Rugby Union is played with an elliptical ball, commonly called a rugby ball. Its egg like shape is why some rugby players refer to themselves as “egg chasers”. Law 2 of the IRB Rugby Rules define its size, shape and even air pressure.
Two men, Richard Lindon and William Gilbert both shoemakers, are recognised as the first makers of rugby balls. They produced them for the boys at Rugby School in England to use for their games of quad rugger or quad ball which is credited as the start of the modern game.
The first rugby balls had a leather outer layer made of four hand stitched panels over an inflated pigs bladder which gave the ball its distinctive oval shape. Rubber bladders were introduced in 1870 which meant balls could be standardised. Their size and shape were first added to the rugby rules in 1892 and are still included in the IRB Laws today.
Current IRB Specifications for a Rugby Ball
An oval ball, 28–30 cm (11–12 in) long and 58–62 cm (23–24 in) around, made of four panels of leather or synthetic material.
Water resistant and easy to grip it should weigh 410–460 g (14–16 oz) and have an air pressure at start of play of 65.7–68.8 kPa (9.5–10.0 psi).
The dimensions and profile of the rugby ball has changed over time as technology and rules of the game have evolved. It is said the ends are more rounded than its close relative the American Football to give a good bounce when drop goals are attempted by players. It’s American cousin is also flatter to allow for easier forward passing and has a seam with lacing which helps the thrower get a better grip.
In 1980, balls with a synthetic outer layer were originally introduced for wet conditions as the original leather balls would absorb the water on the field and become heavy. Eventually synthetic was preferred in all forms of the game and in all weathers. In recent years the match balls have featured club and sponsors logos and are produced in a wide range of colours.
Rugby Ball Size Guide
The sizes or grades of ball available reflect the age range of the players.
|Size 5 ball||U15 and above||Full size rugby ball|
|Size 4.5 ball||Ladies rugby ball|
|Size 4 ball||U10, U11,U12,U13,U14||Junior rugby ball|
|Size 3 ball||U7, U8, U9||Mini rugby ball|
|Size 2 ball||U6 and below||Micro rugby ball|
A weighted or heavy rugby ball is used in training to help players improve their passing. Weighing 1.3kg, the ball can be used in specific exercises and drills which target key areas of the body with the aim of strengthening and developing core muscle groups, so aiding players to increase their accuracy and distance.
Gilbert is still a leading name in rugby, making rugby gear and equipment for many of the leading teams. It is also the official ball supplier of the Rugby World Cup.
The successful performance of their Xact match rugby ball from 2003 and Synergie rugby ball of 2007 RWC tournaments lead many countries to start using Gilbert products exclusively. However the Virtuo ball which was introduced for the RWC 2011 in New Zealand was a topic of debate among the TV commentators and rugby magazine writers.
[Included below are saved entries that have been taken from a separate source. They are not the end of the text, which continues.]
BaCaSbBr (R-3m); DSH; computed band-gap energy: 3.05 eV
TaPdCu4 (F-43m); PET-OMat-S (machine-learned potential); G_H: 77.88 GPa; Hill-averaged Young's modulus: 202.9 GPa; elastic stiffness coefficient c11: 272.8 GPa; elastic stiffness coefficient c12: 120.2 GPa; elastic stiffness coefficient c44: 78.98 GPa; Poisson's ratio (Voigt–Reuss–Hill average): 0.302
Hg2Te2Se3S (Cm), biaxial ε_∥ = -0.75%, (001) plane; PET-OMat-S+D3(BJ) (machine-learned potential); min. optical phonon freq. at Γ (imag. as negative): 39.66 cm^-1
NiAs-type SnCu, biaxial ε_∥ = -1.2%, (10-10) plane; hybrid DFT (HSE06); atomic volume: 18.7 Å3/atom; vs lab value: unstrained SnCu (P63/mmc): volume 19.33 Å³/atom (diffraction)
GaAl3N4 (P3m1); DD-r2SCANH; computed band-gap energy: 5.47 eV; vs lab value: Al0.75Ga0.25N (alloy, wurtzite, P63mc): band gap 5.25 eV (film, 300 K, deep-UV photoluminescence)
B6C (R-3m); rev-vdW-DF2; atomic volume: 7.7 Å3/atom; vs lab value: B6C (Cmcm): volume 8.21 Å³/atom (diffraction)
BaAuGe (P-6m2); hybrid DFT (HSE06); density of states N(E) averaged over approximately E_F ± 0.2 eV: 0.688 states/eV per atom; mean Fermi velocity ⟨v_F⟩: 4.323 10⁵ m/s
YScZn2Ga2 (P-3m1); DFT (PBEsol); min. optical phonon freq. at Γ (imag. as negative): -77.37 cm^-1
ZrHfNbN3 (P3m1), biaxial ε_∥ = -2.25%, (0001) plane; optPBE-vdW; density of states N(E) averaged over approximately E_F ± 0.2 eV: 0.355 states/eV per atom; ⟨σ_∥⟩ (tension positive): -10.11 GPa
W3V (P4/mmm); hybrid DFT (HSE06) (remark: doubtful); density of states N(E) averaged over approximately E_F ± 0.2 eV: 0.298 states/eV per atom
Ti3InN (Pm-3m), biaxial ε_∥ = +2%, (001) plane; vdW-DF3-opt1 (remark: without LO-TO splitting); highest optical phonon frequency at Γ: 644 cm^-1
Cu2MgSiS2Te2 (Fmm2); hybrid DFT (HSE06); atomic volume: 23.0 Å3/atom
YGa2AlN4 (I-4); PET-MAD-S 1.6+D3(BJ) (machine-learned potential); atomic volume: 12.4 Å3/atom
Al4GeO8 (C2/m), uniaxially strained by +1% along [100]; hybrid DFT (HSE06); computed band-gap energy: 5.94 eV
In6N3PAs2 (P31m), at 2 GPa; DFT (PBEsol); density of states N(E) averaged over approximately E_F ± 0.4 eV: 0.153 states/eV per atom
Ca4N2HCl (R-3m); DFT (PBEsol); elastic stiffness coefficient c33: 91.55 GPa; elastic stiffness coefficient c44: 33.71 GPa; Poisson's ratio (Voigt–Reuss–Hill average): 0.217; longitudinal sound velocity v_l (polycrystalline): 6.452 km/s; transverse sound velocity v_t of the polycrystalline aggregate: 3.878 km/s; elastic Debye temperature θ_D: 496.6 K
InAlS3 (R3m), +2.25% biaxial strain in the (0001) plane; DFT (LDA); E(ε) − E(0): 8.131 meV per atom; ⟨σ_∥⟩ (tension positive): 2.691 GPa
NbNi4Ga (C2/m), +2% biaxial strain in the (010) plane, other dimensions held; SevenNet-0 (machine-learned potential); E(ε) − E(0): 10.56 meV per atom; ⟨σ_∥⟩ (tension positive): 6.460 GPa
ScPtZn (I4mm); hybrid DFT (HSE06); computed band-gap energy: 0.00 eV
MgSnN2 (I-42d), +2% uniaxial strain along [100]; DFT (PBEsol); E(ε) − E(0): 1.475 meV per atom; uniaxial stress σ (positive in tension): 1.842 GPa
Cd3HgS2Se2 (R3m); Stillinger-Weber (force field); G_H: 31.75 GPa; Hill-averaged Young's modulus: 80.73 GPa; elastic stiffness coefficient c11: 104.3 GPa; elastic stiffness coefficient c12: 37.77 GPa; elastic stiffness coefficient c13: 34.39 GPa; elastic stiffness coefficient c33: 107.5 GPa
AgInTe2 (I-42d); DFT (r2SCAN) (remark: without LO-TO splitting); highest optical phonon frequency at Γ: 164 cm^-1; vs lab value: highest zone-centre phonon 168 cm⁻¹ (far-infrared reflectivity)
rhombohedral silver fulminate (AgNCO); r2SCAN+D3(BJ)-ATM (remark: without LO-TO splitting); highest optical phonon frequency at Γ: 2181 cm^-1
KAuS3 (C2/c); DFT (PBEsol); min. optical phonon freq. at Γ (imag. as negative): 20.25 cm^-1
VMo (Cmmm); PET-OMAD-S (machine-learned potential); G_H: 61.57 GPa; Hill-averaged Young's modulus: 168.7 GPa; Poisson's ratio (Voigt–Reuss–Hill average): 0.370; longitudinal sound velocity v_l (polycrystalline): 5.879 km/s; transverse sound velocity v_t of the polycrystalline aggregate: 2.669 km/s; elastic Debye temperature θ_D: 370.7 K
Mg2CdZnO4 (Cm), -0.5% biaxial strain in the (001) plane; DFT (PBEsol); static dielectric constant: 8.2
Rb2SnTeO6 (R3), keeping the K2SnTeO6 lattice; DFT (r2SCAN); min. optical phonon freq. at Γ (imag. as negative): 114.4 cm^-1; mean high-frequency relative permittivity: 3.136; static refractive index n(0) averaged over directions: 1.771; optical anisotropy Δn (n_e − n_o): -0.126
Cu3Si2 (R-3m); DFT (PBEsol); min. optical phonon freq. at Γ (imag. as negative): 89.04 cm^-1
Sn2SSe (I41/amd); DFT (PBEsol); min. optical phonon freq. at Γ (imag. as negative): -44.33 cm^-1
GaAl2B2N5 (Imm2); SCAN (remark: doubtful); directionally averaged hole effective mass (harmonic mean): 0.683 m₀
InGa3P2Sb2 (P-4m2); r2SCAN+D3(BJ); computed band-gap energy: 0.41 eV
SrCaSn2O6 (Imm2); DFT (r2SCAN); computed band-gap energy: 2.78 eV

Statistics showed that the kickers percentages were way down on their club and previous international performances. The All Blacks Dan Carter saw his average drop from 75% to 67% and the usually reliable Ireland Rugby No 10 Jonny Sexton could only manage 38%. England Rugby Coach Martin Johnson blamed the rugby ball for Jonny Wilkinson missing five attempts in the opening match and two coaches were suspended later in the tournament for illegally swapping a rugby ball used for conversions.
Much blame was placed on the rugby ball which appeared to favour a running game and the lack of time the players had had to practice with it prior to the event despite it being used in international matches and the Six Nations in the run-up. However it should be remembered that the 2011 final between hosts New Zealand and France was won with a kick by the All Blacks fourth choice. There didn’t seem to be a problem with that rugby ball.